____ Passage to read
We value our available-for-sale short-term investments based on pricing from third party pricing vendors, who may use quoted prices in active markets for identical assets (Level 1 inputs) or inputs other than quoted prices that are observable either directly or indirectly (Level 2 inputs) in determining fair value. We classify all of our fixed income available-for-sale securities as having Level 2 inputs. The valuation techniques used to measure the fair value of our financial instruments having Level 2 inputs were derived from non-binding market consensus prices that are corroborated by observable market data, quoted market prices for similar instruments, or pricing models, such as discounted cash flow techniques. We believe all of these sources reflect the credit risk associated with each of our available-for-sale short-term investments. Short-term investments available-for-sale consists of debt securities issued by states of the U.S. and political subdivisions of the U.S., corporate debt securities and debt securities issued by U.S. government organizations and agencies. All of our short-term investments available-for-sale have contractual maturities of less than 60 months.  

  

Derivatives include foreign currency forward and option contracts. Our foreign currency forward contracts are valued using an income approach (Level 2) based on the spot rate less the contract rate multiplied by the notional amount. Our foreign currency option contracts are valued using a market approach based on the quoted market prices which are derived from observable inputs including current and future spot rates, interest rate spreads as well as quoted market prices of similar instruments. We consider counterparty credit risk in the valuation of our derivatives. However, counterparty credit risk did not impact the valuation of our derivatives during the six month period ended June 30, 2017. There were no transfers in or out of Level 1 or Level 2 during the six month period ended June 30, 2017.  

  

As of June 30, 2017, our short-term investments did not include sovereign debt from any country other than the United States. 

  

We did not have any items that were measured at fair value on a nonrecurring basis at June 30, 2017 and December 31, 2016. The carrying value of net accounts receivable, accounts payable, and long-term debt contained in the Consolidated Balance Sheets approximates fair value.
________
(Task item):
According to the passage on fair value measurement, what approach is used to value the foreign currency forward contracts?
____ Data for review
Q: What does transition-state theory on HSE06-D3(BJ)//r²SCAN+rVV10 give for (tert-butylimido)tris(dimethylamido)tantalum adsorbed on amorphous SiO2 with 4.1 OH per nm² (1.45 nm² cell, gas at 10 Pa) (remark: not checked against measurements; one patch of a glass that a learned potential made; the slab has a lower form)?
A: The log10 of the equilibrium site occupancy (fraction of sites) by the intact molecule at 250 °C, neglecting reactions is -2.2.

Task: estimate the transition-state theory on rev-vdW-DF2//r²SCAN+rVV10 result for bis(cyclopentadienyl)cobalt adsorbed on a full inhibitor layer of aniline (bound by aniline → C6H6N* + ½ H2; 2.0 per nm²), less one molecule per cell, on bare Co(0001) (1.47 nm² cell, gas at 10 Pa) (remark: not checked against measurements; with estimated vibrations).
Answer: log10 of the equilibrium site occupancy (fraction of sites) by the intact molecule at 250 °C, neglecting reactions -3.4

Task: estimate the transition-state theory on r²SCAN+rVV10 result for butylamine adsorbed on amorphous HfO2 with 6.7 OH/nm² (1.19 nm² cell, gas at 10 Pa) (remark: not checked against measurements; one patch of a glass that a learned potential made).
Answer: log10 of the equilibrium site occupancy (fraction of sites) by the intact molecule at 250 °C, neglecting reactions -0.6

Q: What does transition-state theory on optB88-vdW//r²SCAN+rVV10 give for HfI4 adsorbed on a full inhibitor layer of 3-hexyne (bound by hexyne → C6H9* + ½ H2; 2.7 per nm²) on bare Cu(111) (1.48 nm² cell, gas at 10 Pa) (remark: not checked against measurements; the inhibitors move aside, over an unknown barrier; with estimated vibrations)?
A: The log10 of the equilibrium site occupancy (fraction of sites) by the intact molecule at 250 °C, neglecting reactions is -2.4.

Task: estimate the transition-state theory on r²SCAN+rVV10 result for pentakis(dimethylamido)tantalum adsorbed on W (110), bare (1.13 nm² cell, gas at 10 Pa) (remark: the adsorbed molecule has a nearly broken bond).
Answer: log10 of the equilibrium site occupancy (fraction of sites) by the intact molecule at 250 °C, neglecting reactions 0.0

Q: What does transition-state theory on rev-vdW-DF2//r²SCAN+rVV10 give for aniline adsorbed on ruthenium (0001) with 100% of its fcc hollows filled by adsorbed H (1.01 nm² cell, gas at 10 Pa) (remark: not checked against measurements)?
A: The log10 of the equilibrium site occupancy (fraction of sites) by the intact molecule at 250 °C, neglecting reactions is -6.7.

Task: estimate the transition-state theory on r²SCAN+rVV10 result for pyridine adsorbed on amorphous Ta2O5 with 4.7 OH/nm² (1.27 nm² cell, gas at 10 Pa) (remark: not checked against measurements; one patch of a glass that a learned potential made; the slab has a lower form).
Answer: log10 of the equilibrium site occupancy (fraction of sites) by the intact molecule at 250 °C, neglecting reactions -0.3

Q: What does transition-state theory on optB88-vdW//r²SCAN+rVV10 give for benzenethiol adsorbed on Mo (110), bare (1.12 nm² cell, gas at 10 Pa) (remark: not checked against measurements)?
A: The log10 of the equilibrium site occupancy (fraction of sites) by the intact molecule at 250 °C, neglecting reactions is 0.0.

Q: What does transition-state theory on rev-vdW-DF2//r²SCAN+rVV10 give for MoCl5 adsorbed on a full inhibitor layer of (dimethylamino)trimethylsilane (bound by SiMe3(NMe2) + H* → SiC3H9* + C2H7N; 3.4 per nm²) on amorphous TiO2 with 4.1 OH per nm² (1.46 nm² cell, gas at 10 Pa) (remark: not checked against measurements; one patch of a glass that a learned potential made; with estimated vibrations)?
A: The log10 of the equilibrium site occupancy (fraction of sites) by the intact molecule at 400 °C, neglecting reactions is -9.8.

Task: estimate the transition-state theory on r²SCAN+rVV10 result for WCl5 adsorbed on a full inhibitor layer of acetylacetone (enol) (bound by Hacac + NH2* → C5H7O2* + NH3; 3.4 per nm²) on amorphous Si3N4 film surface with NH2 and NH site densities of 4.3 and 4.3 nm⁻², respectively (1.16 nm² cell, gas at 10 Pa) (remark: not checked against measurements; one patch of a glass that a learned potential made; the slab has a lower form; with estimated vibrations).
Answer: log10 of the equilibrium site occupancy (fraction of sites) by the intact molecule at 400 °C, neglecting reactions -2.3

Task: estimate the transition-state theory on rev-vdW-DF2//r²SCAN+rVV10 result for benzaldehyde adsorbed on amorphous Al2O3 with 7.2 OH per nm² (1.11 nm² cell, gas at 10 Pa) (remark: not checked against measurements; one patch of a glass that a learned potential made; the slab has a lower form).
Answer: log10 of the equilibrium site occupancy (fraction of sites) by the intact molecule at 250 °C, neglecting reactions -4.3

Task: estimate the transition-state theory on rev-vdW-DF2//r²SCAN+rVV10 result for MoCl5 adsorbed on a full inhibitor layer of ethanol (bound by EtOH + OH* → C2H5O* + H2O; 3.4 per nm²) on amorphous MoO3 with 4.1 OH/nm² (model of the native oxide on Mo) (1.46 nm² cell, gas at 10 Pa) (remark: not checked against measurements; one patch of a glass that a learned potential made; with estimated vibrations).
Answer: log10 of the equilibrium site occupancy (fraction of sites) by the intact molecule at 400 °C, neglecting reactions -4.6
________
____ Data for review
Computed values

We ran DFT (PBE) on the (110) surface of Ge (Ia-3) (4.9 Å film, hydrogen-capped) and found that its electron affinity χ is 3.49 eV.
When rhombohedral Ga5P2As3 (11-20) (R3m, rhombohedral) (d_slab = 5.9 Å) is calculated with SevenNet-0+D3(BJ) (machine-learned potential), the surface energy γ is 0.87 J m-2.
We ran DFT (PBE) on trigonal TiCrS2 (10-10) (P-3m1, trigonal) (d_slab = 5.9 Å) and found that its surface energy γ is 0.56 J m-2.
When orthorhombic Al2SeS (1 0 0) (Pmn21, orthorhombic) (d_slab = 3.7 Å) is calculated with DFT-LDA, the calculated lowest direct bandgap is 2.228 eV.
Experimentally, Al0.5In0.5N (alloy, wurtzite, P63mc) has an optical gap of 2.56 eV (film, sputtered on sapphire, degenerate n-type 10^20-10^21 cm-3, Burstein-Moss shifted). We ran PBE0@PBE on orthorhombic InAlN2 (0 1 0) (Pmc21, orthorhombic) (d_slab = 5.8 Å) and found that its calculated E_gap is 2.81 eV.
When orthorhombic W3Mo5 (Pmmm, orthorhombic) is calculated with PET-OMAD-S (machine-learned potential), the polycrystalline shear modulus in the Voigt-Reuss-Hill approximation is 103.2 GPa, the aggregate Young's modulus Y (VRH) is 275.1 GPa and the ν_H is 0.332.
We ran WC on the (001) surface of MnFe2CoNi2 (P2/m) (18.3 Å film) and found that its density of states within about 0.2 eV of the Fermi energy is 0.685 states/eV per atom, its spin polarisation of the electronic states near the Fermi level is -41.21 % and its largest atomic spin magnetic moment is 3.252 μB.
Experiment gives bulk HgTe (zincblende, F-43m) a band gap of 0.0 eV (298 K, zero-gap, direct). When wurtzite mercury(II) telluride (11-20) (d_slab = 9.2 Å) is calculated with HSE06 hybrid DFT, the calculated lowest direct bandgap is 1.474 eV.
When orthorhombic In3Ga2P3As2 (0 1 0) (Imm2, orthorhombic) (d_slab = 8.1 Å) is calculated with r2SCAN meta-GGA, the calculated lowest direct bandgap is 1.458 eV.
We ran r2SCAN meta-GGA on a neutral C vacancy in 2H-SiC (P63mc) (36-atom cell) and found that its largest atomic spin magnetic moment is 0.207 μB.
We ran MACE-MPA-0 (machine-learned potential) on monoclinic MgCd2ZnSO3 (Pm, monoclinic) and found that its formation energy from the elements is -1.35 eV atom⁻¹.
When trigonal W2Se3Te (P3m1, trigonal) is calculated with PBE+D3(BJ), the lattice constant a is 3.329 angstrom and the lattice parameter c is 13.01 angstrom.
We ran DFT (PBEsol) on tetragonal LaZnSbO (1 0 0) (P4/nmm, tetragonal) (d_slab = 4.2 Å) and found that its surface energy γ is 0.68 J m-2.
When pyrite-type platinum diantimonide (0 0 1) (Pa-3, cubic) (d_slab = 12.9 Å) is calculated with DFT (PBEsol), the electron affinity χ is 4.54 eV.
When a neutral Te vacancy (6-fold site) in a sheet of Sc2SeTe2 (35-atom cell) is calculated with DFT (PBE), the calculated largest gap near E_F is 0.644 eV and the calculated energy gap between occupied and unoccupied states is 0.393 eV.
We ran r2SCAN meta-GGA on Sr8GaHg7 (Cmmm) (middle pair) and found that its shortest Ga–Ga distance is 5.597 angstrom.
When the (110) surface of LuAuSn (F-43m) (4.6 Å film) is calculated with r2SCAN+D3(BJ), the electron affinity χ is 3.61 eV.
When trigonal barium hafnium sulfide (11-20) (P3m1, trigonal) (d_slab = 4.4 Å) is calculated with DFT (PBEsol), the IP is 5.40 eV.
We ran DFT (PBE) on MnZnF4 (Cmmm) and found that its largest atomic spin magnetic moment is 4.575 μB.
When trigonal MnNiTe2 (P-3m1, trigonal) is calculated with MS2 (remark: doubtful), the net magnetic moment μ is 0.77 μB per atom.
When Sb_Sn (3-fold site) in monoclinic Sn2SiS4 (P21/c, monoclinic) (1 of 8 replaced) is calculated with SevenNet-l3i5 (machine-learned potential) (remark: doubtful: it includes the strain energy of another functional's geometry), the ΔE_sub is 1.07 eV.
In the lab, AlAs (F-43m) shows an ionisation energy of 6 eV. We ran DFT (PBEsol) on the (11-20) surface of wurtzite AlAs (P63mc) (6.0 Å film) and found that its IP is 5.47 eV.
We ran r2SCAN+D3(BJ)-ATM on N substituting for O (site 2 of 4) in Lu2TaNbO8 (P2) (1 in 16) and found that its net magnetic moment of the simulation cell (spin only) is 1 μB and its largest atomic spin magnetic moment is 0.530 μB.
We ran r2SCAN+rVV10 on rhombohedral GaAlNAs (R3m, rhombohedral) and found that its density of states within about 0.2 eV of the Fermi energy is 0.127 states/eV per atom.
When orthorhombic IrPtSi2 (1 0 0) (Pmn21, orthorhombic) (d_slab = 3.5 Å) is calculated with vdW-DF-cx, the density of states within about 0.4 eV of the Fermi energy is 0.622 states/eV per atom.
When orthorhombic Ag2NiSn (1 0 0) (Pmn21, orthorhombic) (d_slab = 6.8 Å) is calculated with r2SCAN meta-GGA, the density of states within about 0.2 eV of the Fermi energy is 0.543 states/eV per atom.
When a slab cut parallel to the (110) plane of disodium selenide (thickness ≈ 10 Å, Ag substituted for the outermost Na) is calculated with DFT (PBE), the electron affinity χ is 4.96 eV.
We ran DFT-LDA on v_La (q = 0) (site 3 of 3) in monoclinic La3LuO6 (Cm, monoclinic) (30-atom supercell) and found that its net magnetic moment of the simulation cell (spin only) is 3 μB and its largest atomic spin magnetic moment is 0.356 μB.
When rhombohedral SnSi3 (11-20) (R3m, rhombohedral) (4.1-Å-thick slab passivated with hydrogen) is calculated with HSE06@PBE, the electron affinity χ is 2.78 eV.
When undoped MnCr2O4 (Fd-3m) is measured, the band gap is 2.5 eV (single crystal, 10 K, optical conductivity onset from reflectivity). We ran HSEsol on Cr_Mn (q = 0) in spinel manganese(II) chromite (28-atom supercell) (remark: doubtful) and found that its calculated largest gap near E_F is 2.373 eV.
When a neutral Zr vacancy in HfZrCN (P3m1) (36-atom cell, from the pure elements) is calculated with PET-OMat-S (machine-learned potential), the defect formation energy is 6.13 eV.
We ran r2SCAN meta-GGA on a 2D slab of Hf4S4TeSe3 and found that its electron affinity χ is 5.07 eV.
________
(Written answer):
An income approach (Level 2), based on the spot rate less the contract rate multiplied by the notional amount.